In the end, I felt cheated by White Boy Rick. I thought this would be the story of how a 15-year-old kid brought down a drug ring. But it was, instead, a story of moral outrage of uneven drug sentencing. While I thought all the performances and technical aspects of the film were fine, I can’t get past the story itself. I feel no sympathy for White Boy Rick and give the film 2 out of 5 Reels.
And I can’t get past a hero who knowingly does wrong. It is hard for me to in any way think of Rick as a victim when he’s selling poison to his community. He wasn’t holding a nickel bag of cocaine. He wasn’t even holding the maximum “allowable” quantity of 650 grams. He had over eight kilograms of cocaine in his possession and was distributing in a major way. He had become a drug kingpin. I don’t know why he merits his own movie. I give him 1 out of 5 Heroes.

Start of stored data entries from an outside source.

* rhombohedral O3Te (R-3c), -2% biaxial strain in the (0001) plane: SOGGA11-X computed E_gap 5.3 eV [experiment: unstrained O3Te (VF3-type rhombohedral (phase I, beta-O3Te), R-3c): band gap = 3.25 eV (powder)]
* orthorhombic ordered Mg0.75Zn0.25O (Pmm2): PBEsol+D3(BJ) computed E_gap 1.8 eV
* tetragonal GaNaO4Sn (I-4): DD-PBE0 computed E_gap 5.3 eV
* tetragonal ordered Hf0.5Ti0.5Sn (P4/mmm): DFT-LDA computed E_gap 0.0 eV
* A15 Cr3Si, -1% biaxial strain in the (111) plane: HSE06 hybrid DFT computed E_gap 0.0 eV [experiment: unstrained Cr3Si (A15, Pm-3n): band gap = 0 eV (metallic, no gap)]
* 3R-S2W (R3m), +4.5% shear strain between [1-100] and [11-20]: DD-PBE0 computed E_gap 1.4 eV [experiment: unstrained S2W (3R, R3m): optical gap = 2.07 eV]
* ZnSnP2 (P-4m2): HSE06 hybrid DFT computed E_gap 1.3 eV [experiment: ZnSnP2 (chalcopyrite, I-42d): band gap = 1.66 eV (at Γ)]
* trigonal In6NP3Sb2 (P3m1): HSE06 hybrid DFT computed E_gap 0.0 eV
* hexagonal AlC4RuZr6 (P-6m2): r2SCAN meta-GGA computed E_gap 0.0 eV
* monoclinic Ag2Se3Si (P2_1/c): HSE06 hybrid DFT computed E_gap 1.7 eV
* monoclinic AuCaO2 (C2/m): HSE06 hybrid DFT computed E_gap 2.2 eV
* trigonal ordered Mg0.25Cd0.75Se0.75Te0.25 (P3m1): v2-sregTM computed E_gap 0.6 eV
* orthorhombic ordered SrZn2In0.5Ga0.5Ge (Amm2), on the lattice of Sr2Zn4AlGaGe2: r2SCAN meta-GGA computed E_gap 0.0 eV
* Cd5S4Se (Cm): M08-HX computed E_gap 4.0 eV
* tetragonal BeS (P4_2/mnm): HLE16 computed E_gap 4.7 eV [experiment: BeS (F-43m): band gap = 5.5 eV]
* monoclinic CrCuTe4 (P2/m), +3% biaxial strain in the (100) plane: HSE06 hybrid DFT computed E_gap 0.0 eV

There are archetypes aplenty here. DRUG KINGPIN, GUN RUNNER, VICTIM. But none of interest. I give this film 2 out of 5 Arcs.
White Boy Rick is one of those movies that, on paper and in the theater, is not terribly good. Yet it has the “memorability” factor going for it. The characters here are highly memorable, most notably the father Richard and the sister Dawn. Even the rundown city of Detroit in the 1980s, with its dilapidated buildings and scurrying rats, is extremely vivid and memorable. So while I can’t recommend this film on the “Merritt” of its story, I find it to be interesting enough from a character and archetypal standpoint to give it a rating of 3 Reels out of 5.
Our anti-hero Rick is a sympathetic figure despite making some awful life choices. He’s not a bad person; he can be seen as a victim of an impoverished and corrupt environment from which few people, even the best people, can escape. Should we feel badly that he went to jail? Probably not. But we should be at least somewhat outraged at his overly brutal prison sentence. Rick’s journey is not traditional at all from a Joseph Campbell standpoint, but it is worth seeing. I give him 3 Anti-Hero points out of 5.
With regard to archetypes, we have some juicy ones. There is the corruptible teenager, the big-deal chaser, the cranky grandfather, the street gang, the gangster leader, the corrupt cops, and the evil government. I give these archetypes 4 Arcs out of 5.